Tuesday, 15 November 2011

Rivers of London by Ben Aaronovitch

Butcher's Hook
You may not be able to see it from this picture but you really need to grab a copy of this book and look at this cover! Some amazing soul made  of patience seems to have drawn an incredibly detailed (and hilariously annotated) map of London and again bonus points for the cover, almost lovingly, reflecting the story inside. Please do ignore the strangely titled and, while still cool, less awesome cover of the US version, Midnight Riot, as the effort and sheer detail in this cover deserves your attention!

The Knowledge
Police Constable Peter Grant is just finishing his two year probationary stint with the London Metropolitan Police and is desperately trying to avoid being placed into the Case Progression Unit. The unit where the only police skills he'll utilise are touch typing, photocopying and letting the other proper cops get the real police work done, cops like his fellow probationary PC and not-so-secret crush PC Lesley May. Then one night, while Grant and May are guarding the scene of a particularly bizarre murder, Peter finds himself face to face with a ghost, a ghost who claims to have witnessed the crime. So like a good policeman Peter takes his statement. And it is this mentally questionable act that leads him into the eccentric sights of Inspector Nightingale, sole member of the Met's vaguely named Economic and Specialist Crime unit and resident weirdo. But anything is better than a lifetime of doing other people's paperwork so Peter jumps at the offer to join. And suddenly finds himself going on ghost hunts, brokering peace between the personifications of the River Thames and their tributary children and most importantly starting his apprenticeship as a police wizard.
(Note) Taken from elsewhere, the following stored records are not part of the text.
{"formula": "WC-type hafnium monosulfide (11-20) surface", "case": "10.1 Å thick layer", "xc": "DFT-r2SCAN", "mean distance to the nearest neighbour [Å]": 2.567, "distance between the film's outermost nuclei [Å]": 8.748, "shortest distance between two atoms [Å]": 2.532}
{"formula": "Al4BaPt4", "case": "(101) surface slab, ≈8-Å-thick layer with the outermost Al substituted by Ga, indices in the ordered crystal's lattice basis", "xc": "BEEF-vdW", "density of states within about 0.2 eV of the Fermi level [states/eV per atom]": 0.422}
{"formula": "Pd2Au3Sn2", "sg": "C2/m", "case": "(001) surface, 7.7 Å film", "xc": "DFT-r2SCAN", "calculated band gap [eV]": 0.00}
{"formula": "thallium cobalt trichloride", "sg": "P63/mmc, #194", "case": "neutral O interstitial, supercell size: 30 atoms, reference: pure elements", "xc": "DFT-r2SCAN", "remark": "doubtful: the cells may be in different spin or electronic states, so their differences needn't come from the stated change", "formation energy [eV]": 0.55}
{"formula": "CoMnRuV (110) surface", "sg": "F-43m, #216", "case": "6.2 Å thick layer", "xc": "DFT-PBEsol", "remark": "doubtful", "net magnetic moment [μB/atom]": 0.92}
{"formula": "ordered Sb2S1.5Se0.5Te", "sg": "R3m, #160", "xc": "r2SCAN+D3(BJ)", "bulk modulus [GPa]": 36}
{"formula": "ordered Ga2.5Al0.5N2As", "sg": "Cm, #8", "case": "P-on-N substitution (site 2 of 4), 1-in-12 replacement", "xc": "r2SCANh+SOC", "calculated gap between filled and empty levels [eV]": 0.000}
{"formula": "strontium titanate (010) surface", "sg": "P21/m, #11", "case": "7.7 Å thick layer", "xc": "SCAN", "remark": "doubtful: it includes the strain energy of another functional's geometry", "surface energy [J/m2]": 0.86}
{"formula": "Au6CaSi2", "sg": "P4/mmm, #123", "xc": "DFT-r2SCAN", "density of states within about 0.4 eV of the Fermi level [states/eV per atom]": 0.283}
{"formula": "Al2Ni3", "sg": "Fdd2, #43", "xc": "EAM (force field)", "lowest optical phonon at the zone centre (negative if imaginary) [cm⁻¹]": 71.21}
{"formula": "BaMgO2 (001) surface", "sg": "Pnma, #62", "case": "6.0 Å thick layer", "xc": "HSE06+BSE", "binding energy of the lowest direct exciton [eV]": 1.293, "energy of the lowest bright exciton [eV]": 2.902}
{"formula": "Zr4Ti3N7", "sg": "P-1", "case": "Mo substituting for Ti (site 2 of 2), 1 in 6", "xc": "DFT-r2SCAN", "substitution energy [eV]": 2.96}
{"formula": "YFBr2", "sg": "Immm", "case": "sheet, 4 layers", "xc": "HSE06+D3", "mean distance to the nearest neighbour [Å]": 2.481, "height between the outermost atoms [Å]": 24.04, "mean spacing of the layers [Å]": 6.733}
{"formula": "Ba2Cu3O5 (010) surface", "sg": "Immm, #71", "case": "7.9 Å thick layer", "xc": "DFT-r2SCAN", "density of states within about 0.2 eV of the Fermi level [states/eV per atom]": 0.451}
{"formula": "ordered MgTe0.25S0.75", "sg": "Cm, #8", "xc": "PET-OMAD-S (machine-learned potential)", "shear modulus (Hill average) [GPa]": 14.98, "Young's modulus (Hill average) [GPa]": 40.75, "highest zone-centre vibration of the computed cell [cm⁻¹]": 337.9, "energy of mixing from MgTe and MgS in the P63mc structure [meV/atom]": 41.42, "Poisson's ratio (Hill average)": 0.360, "longitudinal speed of sound in a polycrystal [km/s]": 5.059}
{"formula": "Ag2AuSe4V", "sg": "P-42m, #111", "xc": "DFT-HSE06", "formation energy [eV/atom]": -0.41}
{"formula": "CoTi", "sg": "Pm-3m, #221", "case": "Pb-on-Ti substitution, 1-in-16 replacement", "xc": "DFT-PBEsol", "lattice constant a [Å]": 2.957, "mean distance from the doped site to its 8 nearest neighbours [Å]": 2.679, "change in volume per atom [%]": 1.735}
{"formula": "Cd3S2Se", "sg": "P63mc, #186", "xc": "DFT-HSE06", "calculated widest gap near the Fermi level [eV]": 1.772, "calculated gap between filled and empty levels [eV]": 1.772}
{"formula": "AuBa2Sb (110) surface", "sg": "Fm-3m, #225", "case": "5.7 Å thick layer", "xc": "DFT-r2SCAN", "surface energy [J/m2]": 0.48}
{"formula": "BiP2Sb", "sg": "Pm, #6", "xc": "DFT-r2SCAN", "volume [Å³/atom]": 25.1}
{"formula": "MgO6Sc2Sn (10-10) surface", "sg": "P-3m1, #164", "case": "11.6 Å thick layer", "xc": "DFT-PBEsol", "ionization energy [eV]": 5.21}
{"formula": "CuNiRuTa", "sg": "Pmmm, #47", "xc": "HISS", "density of states within about 0.4 eV of the Fermi level [states/eV per atom]": 0.234}
{"formula": "Sr3PtSn3", "sg": "P-1", "case": "neutral Sr vacancy (15-fold site), 28-atom cell, from the pure elements", "xc": "DFT-HSE06", "remark": "doubtful: it includes the strain energy of another functional's geometry", "formation energy [eV]": 2.86}
{"formula": "Sr2NiPt5Ga8", "sg": "I4/mmm", "case": "close pair", "xc": "DFT-r2SCAN", "interaction energy of the pair (negative for attraction) [eV]": 0.214}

That's The Sound of The Police
You know what? I've clearly been reading way too many American books lately, my genres of choice are rather dominated by our US cousins and there's nothing wrong with that. But I didn't realise how much I'd been missing good old British humor until I read this book. That quietly dry, frequently foul mouthed and always self effacing wry humor that the US is always trying to replicate by remaking our TV shows with little success (don't worry it goes both ways, our sitcoms are utter balls, My Family anyone? Ergh) Anyway it wasn't the only reason I loved this book but it ran through the story so effortlessly it made it even more of a joy to read.

As a person who absolutely hates visiting the real life city of London with all it's tourist crowded transport and the fact that it’s costs about a month's wages for a pint, I love reading about it, especially when the author clearly has a deep affection for our capital city. The London in books is so much more interesting the one in real life and Mr Aaronovitch has created a fascinating London that still manages to be a pretty accurate representation of the real thing. This book is filled with Peter’s observations and almost encyclopaedic knowledge of the historical hot spots of London and I love it when a book teaches me new things like this. But even better then that is Peter's inability to stay focused, he gets distracted so easily and his mind takes him so some hilariously embarrassing places. My absolute favourite passage in the book is when he first meets the river Goddess, Mama Thames.
"Her face was round and unlined, her skin smooth and perfect as a child's, her lips full and very dark. She had the same black cat-shaped eyes as Beverly. Her blouse and wrap skirt were made from the finest gold Austrian lace, the neckline picked out in sliver and scarlet, wide enough to display one smooth plump shoulder and the generous upper slopes of her breasts.
One beautifully manicured hand rested on a side table, at the foot of which stood a burlap sacks and little wooden crates. As I stepped closer I could smell salt water and coffee, diesel and bananas, chocolate and fish guts. I didn't need Nightingale to tell me I was sensing something supernatural, a glamour so strong it was like being washed away in the tide. In her presence I found nothing strange in the fact that the Goddess of the River was Nigerian. 
'So you are the wizard's boy' said Mama Thames. 'I thought there was an agreement?' 
I found my voice. 'I believe it was more of an arrangement' 
I was fighting the urge to fling myself to my knees before her and put my face between her breasts and  go blubby, blubby, blubby."
From the sublime to the ridiculous, Peter tries so hard to concentrate but more often then not his thoughts swing wildly away from him and it made him a joy to follow.

I also have to give a standing ovation for the plot (which I will not spoil, don't fret) because after a few years of reading increasingly more and more books with supernatural or fantastical elements. I was, for the first time in a long time, presented with something that felt completely new and original to me. The ideas behind the crimes, the perpetrator's motives and the final big reveal was handled brilliantly and I already have the next in the series, Moon Over Soho, cued up and waiting for me to dive in (as soon as lovely man finishes it!)